Inspiration and Its Implications March 11, 2014

All traditional church confessions and bodies at some place affirm the “inspiration” of Scripture, but it is not always clear what that might mean when it comes to reading it or listening to it. Does it make the Bible unlike all other books in all ways? in some ways? and how so?

Michael Graves has asked this set of questions and has sought to answer that same set of questions by exploring how the church fathers looked at the inspiration of Scripture (The Inspiration and Interpretation of Scripture). (We need a similar book on Judaism contemporary to the 1st Century because as the gospel moved into the Roman and Greek worlds it began more and more to move away from the Jewish world, and a sketch of the Jewish evidence would provide for an important historical comparison.) Graves has given to professors and pastors alike a richly resourced study of how the church fathers approached and interpreted the Bible. I recommend this book for all libraries.
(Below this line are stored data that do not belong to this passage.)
Simulation summary

beta-silicon nitride, B-P pair (B_Si–P_Si), charge -1, spin 1/2, about C1 symmetry, nucleus: N with 1 B at 1.60 Å, 1 P at 1.67 Å and 1 Si at 1.76 Å, 1.67 Å from the atom with the most spin
functional: r2SCAN on HSE06 geometries
remark: this charge is never the stable one; in a test radical the isotropic part was over 25% off the all-electron value
isotropic ¹⁴N hyperfine coupling a: 63.9 MHz
axial ¹⁴N hyperfine coupling b (A∥ = a + 2b): 4.43 MHz

sinoite (disilicon dinitride oxide), Si vacancy (V_Si), charge -1, spin 1/2, about C1 symmetry, nucleus: N with 2 Si at 1.71 Å, with the most spin
functional: r2SCAN on HSE06 geometries
remark: this charge is never the stable one; in a test radical the isotropic part was over 25% off the all-electron value
isotropic ¹⁴N hyperfine coupling a: 51.7 MHz
axial ¹⁴N hyperfine coupling b (A∥ = a + 2b): 38.7 MHz

aluminum nitride, As-for-N substitution (As_N), charge +2, spin 1, about Cs symmetry, nucleus: N with 4 Al at 1.85 to 1.91 Å, 3.13 Å from the atom with the most spin, mean of 2 alike
functional: r2SCAN on HSE06 geometries
remark: in a test radical the isotropic part was over 25% off the all-electron value
isotropic ¹⁴N hyperfine coupling a: 5.41 MHz
axial ¹⁴N hyperfine coupling b (A∥ = a + 2b): 2.84 MHz

wurtzite GaN (P63mc), Ge on N's site, charge +2, spin 3/2, about C3v symmetry, nucleus: N with 4 Ga at 1.90 to 1.96 Å, 3.32 Å from the atom with the most spin, mean of 3 alike
functional: DD-PBE0 on HSE06 geometries
isotropic ¹⁴N hyperfine coupling a: 2.95 MHz
axial ¹⁴N hyperfine coupling b (A∥ = a + 2b): 1.43 MHz
quadrupole coupling eQVzz/h of ¹⁴N: 0.46 MHz
net spin on the atom (in its Voronoi cell): 0.076 electrons

IGZO (P2/m, #10), interstitial N (N_i), Ga and Zn ordered in rows, charge +1, spin 1, about Cs symmetry, nucleus: N with 1 O at 1.24 Å and 2 In at 2.26 Å, part of the defect and with the most spin
functional: HSE06
remark: this charge is never the stable one
isotropic ¹⁴N hyperfine coupling a: 21.0 MHz
axial ¹⁴N hyperfine coupling b (A∥ = a + 2b): -17.3 MHz
quadrupole coupling eQVzz/h of ¹⁴N: 1.55 MHz
field-gradient asymmetry η: 0.14
net spin on the atom (in its Voronoi cell): 1.195 electrons
net s spin on the atom (in its PAW sphere): 0.029 electrons

4H-silicon carbide (P63mc, #186), N-N pair (N_i–N_i), 4H polytype, charge +1, spin 1/2, about C1 symmetry, nucleus: N with 1 C at 1.39 Å and 2 Si at 1.67 to 1.73 Å, part of the defect, 2.14 Å from the atom with the most spin
functional: HSE06
remark: this charge is never the stable one
isotropic ¹⁴N hyperfine coupling a: 6.53 MHz
axial ¹⁴N hyperfine coupling b (A∥ = a + 2b): 9.09 MHz
quadrupole coupling eQVzz/h of ¹⁴N: 2.25 MHz
field-gradient asymmetry η: 0.63
net spin on the atom (in its Voronoi cell): 0.162 electrons
net s spin on the atom (in its PAW sphere): 0.004 electrons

Graves develops (more or less) seventeen theses, each richly supported by evidence from the church fathers (Yes, he moans over the suppression or absence of church mother voices). His approach is to ask what the entailments (or implications) of inspiration were, that is, if one believed the Bible was inspired, what did that mean as one read it? What were the ideas associated with believing in inspiration?
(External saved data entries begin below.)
Calculated properties

With RPBE + a Boltzmann size-effect model, we obtain for LuIr3B2 (space group P6/mmm, No. 191) ((10-10) top surface, current along [0001], single crystal with fully diffuse surfaces) (remark: not checked against measurements; its bulk resistivity comes from a calculation that missed its lab check; the phonons aren't converged; the lattice has imaginary phonons at 295 K in one or more functionals) a thin-film resistivity at 295 K (5 nm thick) of 32.3 μΩ cm, a thin-film resistivity at 295 K (10 nm thick) of 30.4 μΩ cm and a thin-film resistivity at 295 K (20 nm thick) of 29.5 μΩ cm.
With PBEsol + a Boltzmann size-effect model, we obtain for Ni2ScAl (space group Fm-3m, No. 225) (averaged over orientations, single crystal with fully diffuse surfaces) (remark: not checked against measurements; its bulk resistivity comes from a calculation that missed its lab check) a thin-film resistivity at 295 K (5 nm thick) of 23.3 μΩ cm, a thin-film resistivity at 295 K (10 nm thick) of 17.8 μΩ cm, a thin-film resistivity at 295 K (20 nm thick) of 15.2 μΩ cm and a thin-film resistivity at 295 K (50 nm thick) of 13.7 μΩ cm.
Calculations on PdAl2 (space group Fm-3m, No. 225) (averaged over orientations, single crystal with fully diffuse surfaces) with r2SCAN + a Boltzmann size-effect model (remark: not checked against measurements; its bulk resistivity comes from a calculation that missed its lab check) yield a thin-film resistivity at 295 K (5 nm thick) of 13.6 μΩ cm, a thin-film resistivity at 295 K (10 nm thick) of 10.0 μΩ cm, a thin-film resistivity at 295 K (20 nm thick) of 8.12 μΩ cm and a thin-film resistivity at 295 K (50 nm thick) of 6.95 μΩ cm.
With r2SCAN + a Boltzmann size-effect model, we obtain for gamma-TiCu (space group P4/nmm, No. 129) ((111) top surface, current along [1-10], single crystal with fully diffuse surfaces) (remark: not checked against measurements; its bulk resistivity comes from a calculation that missed its lab check) a thin-film resistivity at 295 K (5 nm thick) of 24.0 μΩ cm, a thin-film resistivity at 295 K (10 nm thick) of 20.2 μΩ cm and a thin-film resistivity at 295 K (20 nm thick) of 18.1 μΩ cm.
With r2SCAN + a Boltzmann size-effect model, we obtain for YAu2 (space group I4/mmm, No. 139) ((001) top surface, current in that plane and perpendicular to [100], single crystal with fully diffuse surfaces) (remark: not checked against measurements; its bulk resistivity comes from a calculation that missed its lab check) a thin-film resistivity at 295 K (5 nm thick) of 23.9 μΩ cm, a thin-film resistivity at 295 K (10 nm thick) of 18.5 μΩ cm and a thin-film resistivity at 295 K (20 nm thick) of 15.4 μΩ cm.
With r2SCAN + a Boltzmann size-effect model, we obtain for MgAg2In (space group Fm-3m, No. 225) (averaged over orientations, single crystal with fully diffuse surfaces) (remark: not checked against measurements; its bulk resistivity comes from a calculation that missed its lab check; the lattice has imaginary phonons at 295 K in one or more functionals) a thin-film resistivity at 295 K (5 nm thick) of 17.0 μΩ cm, a thin-film resistivity at 295 K (10 nm thick) of 11.9 μΩ cm, a thin-film resistivity at 295 K (20 nm thick) of 9.05 μΩ cm and a thin-film resistivity at 295 K (50 nm thick) of 7.20 μΩ cm.
Calculations on Al2Y (space group Fd-3m) ((110) top surface, current along [1-10], single crystal with fully diffuse surfaces) with r2SCAN + a Boltzmann size-effect model (remark: not checked against measurements; its bulk resistivity comes from a calculation that missed its lab check) yield a thin-film resistivity at 295 K (5 nm thick) of 44.9 μΩ cm, a thin-film resistivity at 295 K (10 nm thick) of 36.6 μΩ cm and a thin-film resistivity at 295 K (20 nm thick) of 32.2 μΩ cm.
Calculations on NiZnSb (space group F-43m) ((001) top surface, current in that plane and perpendicular to [110], single crystal with fully diffuse surfaces) with r2SCAN + a Boltzmann size-effect model (remark: not checked against measurements; its bulk resistivity comes from a calculation that missed its lab check) yield a thin-film resistivity at 295 K (5 nm thick) of 16.3 μΩ cm, a thin-film resistivity at 295 K (10 nm thick) of 12.3 μΩ cm and a thin-film resistivity at 295 K (20 nm thick) of 10.0 μΩ cm.
With r2SCAN + a Boltzmann size-effect model, we obtain for Ca2Pd3Ge (space group R-3m) ((10-11) top surface, current in that plane and perpendicular to [01-1-1], single crystal with fully diffuse surfaces) (remark: not checked against measurements; its bulk resistivity comes from a calculation that missed its lab check) a thin-film resistivity at 295 K (5 nm thick) of 33.9 μΩ cm, a thin-film resistivity at 295 K (10 nm thick) of 25.1 μΩ cm and a thin-film resistivity at 295 K (20 nm thick) of 20.3 μΩ cm.
Calculations on beta-MoB ((011) top surface, current along [100], single crystal with fully diffuse surfaces) with r2SCAN + a Boltzmann size-effect model (remark: not checked against measurements; its bulk resistivity comes from a calculation that missed its lab check) yield a thin-film resistivity at 295 K (5 nm thick) of 28.6 μΩ cm, a thin-film resistivity at 295 K (10 nm thick) of 22.4 μΩ cm and a thin-film resistivity at 295 K (20 nm thick) of 19.1 μΩ cm.
With r2SCAN + a Boltzmann size-effect model, we obtain for CrB-type NiB ((100) top surface, current in that plane and perpendicular to [001], single crystal with fully diffuse surfaces) (remark: not checked against measurements; its bulk resistivity comes from a calculation that missed its lab check) a thin-film resistivity at 295 K (5 nm thick) of 18.9 μΩ cm, a thin-film resistivity at 295 K (10 nm thick) of 14.4 μΩ cm and a thin-film resistivity at 295 K (20 nm thick) of 12.0 μΩ cm.
With r2SCAN + a Boltzmann size-effect model, we obtain for hexagonal VB2 ((11-20) top surface, current in that plane and perpendicular to [0001], single crystal with fully diffuse surfaces) (remark: not checked against measurements; its bulk resistivity comes from a calculation that missed its lab check) a thin-film resistivity at 295 K (5 nm thick) of 16.0 μΩ cm, a thin-film resistivity at 295 K (10 nm thick) of 12.5 μΩ cm and a thin-film resistivity at 295 K (20 nm thick) of 10.6 μΩ cm.
Calculations on ScOs2 (space group P63/mmc) (averaged over orientations, single crystal with fully diffuse surfaces) with PBEsol + a Boltzmann size-effect model (remark: not checked against measurements; its bulk resistivity comes from a calculation that missed its lab check; the mean free path is too short for Boltzmann transport to be reliable) yield a thin-film resistivity at 295 K (5 nm thick) of 82.2 μΩ cm, a thin-film resistivity at 295 K (10 nm thick) of 75.1 μΩ cm, a thin-film resistivity at 295 K (20 nm thick) of 71.7 μΩ cm and a thin-film resistivity at 295 K (50 nm thick) of 69.9 μΩ cm.
With r2SCAN + a Boltzmann size-effect model, we obtain for Rh2Si (space group Pnma, No. 62) ((110) top surface, current in that plane and perpendicular to [1-10], single crystal with fully diffuse surfaces) (remark: not checked against measurements; its bulk resistivity comes from a calculation that missed its lab check) a thin-film resistivity at 295 K (5 nm thick) of 51.4 μΩ cm, a thin-film resistivity at 295 K (10 nm thick) of 46.6 μΩ cm and a thin-film resistivity at 295 K (20 nm thick) of 44.3 μΩ cm.
With r2SCAN + a Boltzmann size-effect model, we obtain for Ga (space group Cmcm, No. 63) ((011) top surface, current along [100], single crystal with fully diffuse surfaces) (remark: the lattice has imaginary phonons at 295 K in one or more functionals) a thin-film resistivity at 295 K (5 nm thick) of 18.8 μΩ cm, a thin-film resistivity at 295 K (10 nm thick) of 15.7 μΩ cm and a thin-film resistivity at 295 K (20 nm thick) of 14.0 μΩ cm.
With r2SCAN + a Boltzmann size-effect model, we obtain for D011 Al3Ni ((100) top surface, current in that plane and perpendicular to [001], single crystal with fully diffuse surfaces) (remark: not checked against measurements; its bulk resistivity comes from a calculation that missed its lab check) a thin-film resistivity at 295 K (5 nm thick) of 21.5 μΩ cm, a thin-film resistivity at 295 K (10 nm thick) of 17.0 μΩ cm and a thin-film resistivity at 295 K (20 nm thick) of 14.6 μΩ cm.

(No one I suppose believed each of these with the same emphases, nor can I develop each of the points Graves makes here. A list gives a powerful set of images for us to see how the fathers thought about Scripture. Can anyone deny these elements are bits of historic orthodox thinking about Scripture?)
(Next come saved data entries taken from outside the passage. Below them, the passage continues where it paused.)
First-principles data

According to AM05, Ag₆TaNbS₈ (P4̄m2) has an enthalpy of formation of -0.45 eV/atom.

At the HSE06 level, B₇As₂Sb₅ (R3m) shows an enthalpy of formation of 0.23 eV/atom.

According to LDA, SiGeS₄ (P2₁) (remark: doubtful: it includes the strain energy of another functional's geometry) has an enthalpy of formation of -0.56 eV/atom.

According to MACE-MPA-0 (machine-learned potential), Hf2CrN (P63/mmc) (remark: not the ground state) has an enthalpy of formation of -0.65 eV/atom.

Task: estimate the HSE result for ordered Hf$_{0.75}$Ti$_{0.25}$SnO$_{3}$ (Pm).
Answer: theoretical electronic band gap 3.49 eV

Task: estimate the r²SCAN+rVV10 result for BeHgS$_{2}$ (Pna2$_{1}$).
Answer: theoretical electronic band gap 1.97 eV

Task: estimate the HSE result for ferrous oxide (C2/c).
Answer: theoretical electronic band gap 2.29 eV

Task: estimate the HSE06 with spin-orbit coupling result for Cd$_{2}$MgTe$_{3}$ (Cc).
Answer: theoretical electronic band gap 1.86 eV

Q: What does HSE06+D3 give for SnBaTeO$_{6}$ (P312)?
A: The theoretical electronic band gap is 4.79 eV.

Task: estimate the G0W0 with spin-orbit coupling result for LaTlSe$_{2}$ (R-3m).
Answer: theoretical electronic band gap 2.39 eV

Q: What does an optimally tuned hybrid give for Ga$_{4}$Nd$_{3}$LaO$_{12}$ (Pm) (remark: 4f levels left out)?
A: The theoretical electronic band gap is 6.12 eV.

Q: What does DD-r²SCANH with spin-orbit coupling give for BaSn3O4 (P-62c)?
A: The theoretical electronic band gap is 3.12 eV.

1. Useful for instruction.

2. Every details is meaningful.

3. Solves every problem we might put to it. Graves points out they did not think the Bible solves everything though a few did. In other words, some thought the Bible talked about what it talked about but not all we’d like it talk about. They thought it told us what they needed to know about how to live before God.

4. Biblical characters are examples for us to follow.

5. Supreme authority in Christian belief and practice. It is the highest authority over all other sources, including nature and church theologians.

6. Divine illumination is required for biblical interpretation. I find this element in Graves’ book a major help for all of us… the fact is that they believed only the spiritual could get to the bottom of God’s revelation in Scripture.

7. Scripture has multiple senses.

8. Accurately predicted the future, especially about Jesus.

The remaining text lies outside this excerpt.